You can apply one or multiple strokes to a path using the Appearance panel. For a complete description of the panel's interface, refer to the Appearance Panel section.
To open or hide the Appearance panel, To open the panel, tap on the corresponding icon in the main window.
1 - Strokes are listed in the Appearance panel among other properties.
2 - Add stroke.
3 - Stroke width.
4 - Open stroke properties.
5 - Stroke color. Tapping on this button opens the Color panel.
The Opacity and Blend Mode parameters are the same as you can find in the Layers panel.
Add and Delete a Stroke
Before adding or deleting a stroke, you should select a path in your design.
To add a stroke, tap on the ring icon in the bottom bar of the Appearance panel.
To delete a stroke, select it in the Appearance panel. Then slide over its name to the left. Then tap on the trash bin icon.
It is possible to hide a stroke without actually removing it. To do this, use the respective eye icon in the Appearance panel.
Edit Stroke Width
The Path Width tool lets you customize the Stroke width.
The path that you are going to edit must have a Stroke applied. Its original width doesn't matter, but you can decrease the amount of work to do in the following way. If the most part of the path should have certain width, let's say 20 px, you can start from the Stroke width set to 20 px.

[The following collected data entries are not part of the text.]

DFT results

Formula; Symmetry; Method; Result
chalcopyrite CuBTe₂; -; an optimally tuned hybrid (PBE-based, with a spin-orbit correction); theoretical excess of the least direct gap over the band gap, by the optimally tuned hybrid 0.00 eV
LiBO₂; I4̄2d; an optimally tuned hybrid (PBE-based); "theoretical excess of the least direct gap over the band gap, by the optimally tuned hybrid 0.05 eV; tuned share of exact exchange at short range 35.9 %; spread of the Wannier function that it's tuned on 1.95 Å²"
Cd2PI; I-42d; an optimally tuned hybrid (PBE-based, with a spin-orbit correction); theoretical excess of the least direct gap over the band gap, by the optimally tuned hybrid 0.00 eV
CsIn₅(TeO₃)₄Br₈; P1; an optimally tuned hybrid (PBE-based, with a spin-orbit correction); theoretical excess of the least direct gap over the band gap, by the optimally tuned hybrid 0.00 eV
Sc6Si10O29; C2; an optimally tuned hybrid (PBE-based); "theoretical excess of the least direct gap over the band gap, by the optimally tuned hybrid 0.23 eV; tuned share of exact exchange at short range 35.0 %; spread of the Wannier function that it's tuned on 0.91 Å²"
CdIn₃AsSe₄; P1; an optimally tuned hybrid (PBE-based, with a spin-orbit correction); theoretical excess of the least direct gap over the band gap, by the optimally tuned hybrid 0.00 eV
PtHfO4; Cmmm; an optimally tuned hybrid (PBE-based, with a spin-orbit correction); theoretical excess of the least direct gap over the band gap, by the optimally tuned hybrid 0.03 eV
Zn₄B₆O₁₃; I4̄3m; an optimally tuned hybrid (PBE-based, with a spin-orbit correction); theoretical excess of the least direct gap over the band gap, by the optimally tuned hybrid 0.18 eV
anti-bixbyite Mg₃P₂; -; an optimally tuned hybrid (PBE-based); "theoretical excess of the least direct gap over the band gap, by the optimally tuned hybrid 0.00 eV; tuned share of exact exchange at short range 29.4 %; spread of the Wannier function that it's tuned on 2.84 Å²"
AlAsO4; Cmcm; an optimally tuned hybrid (PBE-based, with a spin-orbit correction); theoretical excess of the least direct gap over the band gap, by the optimally tuned hybrid 0.00 eV
Zn₂AsI; I4̄2d; an optimally tuned hybrid (PBE-based, with a spin-orbit correction); theoretical excess of the least direct gap over the band gap, by the optimally tuned hybrid 0.00 eV
CaMgO₂; R3̄m; an optimally tuned hybrid (PBE-based); "theoretical excess of the least direct gap over the band gap, by the optimally tuned hybrid 0.00 eV; tuned share of exact exchange at short range 30.1 %; spread of the Wannier function that it's tuned on 1.05 Å²"
IrAlSi; Aea2; an optimally tuned hybrid (PBE-based, with a spin-orbit correction); theoretical excess of the least direct gap over the band gap, by the optimally tuned hybrid 0.09 eV
AlC₂P; I4̄2d; an optimally tuned hybrid (PBE-based); "theoretical excess of the least direct gap over the band gap, by the optimally tuned hybrid 0.00 eV; tuned share of exact exchange at short range 23.9 %; spread of the Wannier function that it's tuned on 1.36 Å²"
AlN; F4̄3m; an optimally tuned hybrid (PBE-based); "theoretical excess of the least direct gap over the band gap, by the optimally tuned hybrid 1.01 eV; tuned share of exact exchange at short range 29.1 %; spread of the Wannier function that it's tuned on 1.29 Å²"
wurtzite AgBr; P6₃mc; an optimally tuned hybrid (PBE-based, with a spin-orbit correction); theoretical excess of the least direct gap over the band gap, by the optimally tuned hybrid 0.00 eV
InGeS₃; P3̄1m; an optimally tuned hybrid (PBE-based, with a spin-orbit correction); theoretical excess of the least direct gap over the band gap, by the optimally tuned hybrid 0.71 eV
cuprite (Cu₂O); -; an optimally tuned hybrid (PBE-based, with a spin-orbit correction); theoretical excess of the least direct gap over the band gap, by the optimally tuned hybrid 0.00 eV
TlBaMg₃V₃O₁₂; C2/c; an optimally tuned hybrid (PBE-based, with a spin-orbit correction); theoretical excess of the least direct gap over the band gap, by the optimally tuned hybrid 0.00 eV
GaAlGeSiAs₂; P3m1; an optimally tuned hybrid (PBE-based, with a spin-orbit correction); theoretical excess of the least direct gap over the band gap, by the optimally tuned hybrid 0.02 eV
B₂O₃NH₃; R3; an optimally tuned hybrid (PBE-based); "theoretical excess of the least direct gap over the band gap, by the optimally tuned hybrid 0.38 eV; tuned share of exact exchange at short range 35.7 %; spread of the Wannier function that it's tuned on 1.50 Å²"
Ag₂Zn₂GeSiTe₆; P2₁; an optimally tuned hybrid (PBE-based, with a spin-orbit correction); theoretical excess of the least direct gap over the band gap, by the optimally tuned hybrid 0.04 eV
Tl₂Si₂O₅; Pbcn; an optimally tuned hybrid (PBE-based, with a spin-orbit correction); theoretical excess of the least direct gap over the band gap, by the optimally tuned hybrid 0.30 eV
LiTiPtGa; F4̄3m; an optimally tuned hybrid (PBE-based, with a spin-orbit correction); theoretical excess of the least direct gap over the band gap, by the optimally tuned hybrid 0.35 eV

To modify the width, select a path, and then activate the Path Width tool. Press with your finger and hold at a point where the width should be changed.
Drag the finger off the path to set a new width at the selected point. This point will have three handles. If you drag the handle in the middle, the point that defines the width will move along the path. If you drag any of the handles on the sides, you will adjust the stroke width.
While holding down two fingers on free space, you can move a handle on only one side. This lets you create non-symmetrical strokes.
If you deactivate the tool, the handles will disappear until you activate the tool again.
The Path Width tool lets you manipulate only the stroke width handles. For other operations like selecting, moving or resizing objects, you should activate an appropriate tool.
Properties of a Stroke
The Appearance panel gives you direct access to the width and color of strokes. The Color panel is described in the Color Panel section. To access all available properties, tap on the gear icon.
The Width parameter is the same as the width you can set in the Appearance panel.
The Cap options define whether the stroke should end where the path ends, or it should go a half-width farther. In the second case, you can choose if the stroke should be rounded. The option applies to a solid line as well as to individual elements of dashed or dotted lines.
The Corner options let you select how the stroke looks at corners. You can make it sharp, rounded or clipped.
The Limit parameter lets you set up the miter limit. It defines the appearance of thick strokes in sharp corners. This parameter has no effect with rounded or clipped corners, as well as when Align is set to the right option.
Notice that, by setting certain limits, we can either clip spikes or let them be as long as they can at the given angle and thickness.
Let's take a closer look at one of the spikes. The path was selected to be able to see its location in relation to the stroke.
With higher limits, spikes at corners can go far beyond the area outlined by the path (compare images above). This is one of the reasons you might want to set some limits.
Clipping takes into account the stroke width and the angle. The wider the stroke or the smaller the angle, the quicker the corner will be clipped at the same level of Limit. In the zoomed in image, the angle of the outer corner is smaller than the inner one. This is why the outer corner was clipped, but the inner one wasn't.
The Align options let you align a stroke to the center of the path, or outside or inside of the shape. Notice that the alignment options can work only with closed paths.
The following set of controls lets you create dashed and dotted lines.
At the top, there are patterns that have different combinations of dots and dashes. You can start the creation of that kind of line by choosing the appropriate pattern.
Any dashed line can be described as a sequence of dashes and gaps of a particular length. So, in order to create your own pattern, you can fill in the Dash and Gap fields at the top. For example, to create a pattern like "long dash - gap - dot - gap", you can type in 10 - 5 - 1 - 5 starting from the leftmost dash field.
The Phase parameter moves the pattern along the path. With this slider, you can place dashes at corners of your shape or align the pattern to other features of the path.
The two pairs of identical controls let you add arrowheads and other elements to path ends. Each set of controls relates to one of the path ends.
To add an arrowhead to a path, choose one using the pattern picker. In order to adjust the arrowhead's size, change the numeric value below the pattern.
You can change the profile of a Stroke using the Profile button in the Appearance panel. It defines how the stroke width changes along the path.
By default, strokes have the Uniform profile that creates lines with constant width. However, there are other options as well. For example, the stroke width can gradually change from max to min value along the path.
You can add your own profile to the list if you wish to reuse it. To do this, you create a new profile using the Path Width tool. Keep an object with the customized profile selected. Bring up the list of profiles. Tap on the menu icon to the right from the panel's title and choose Add. To delete a custom profile from the list, select this profile and tap on Remove in the menu.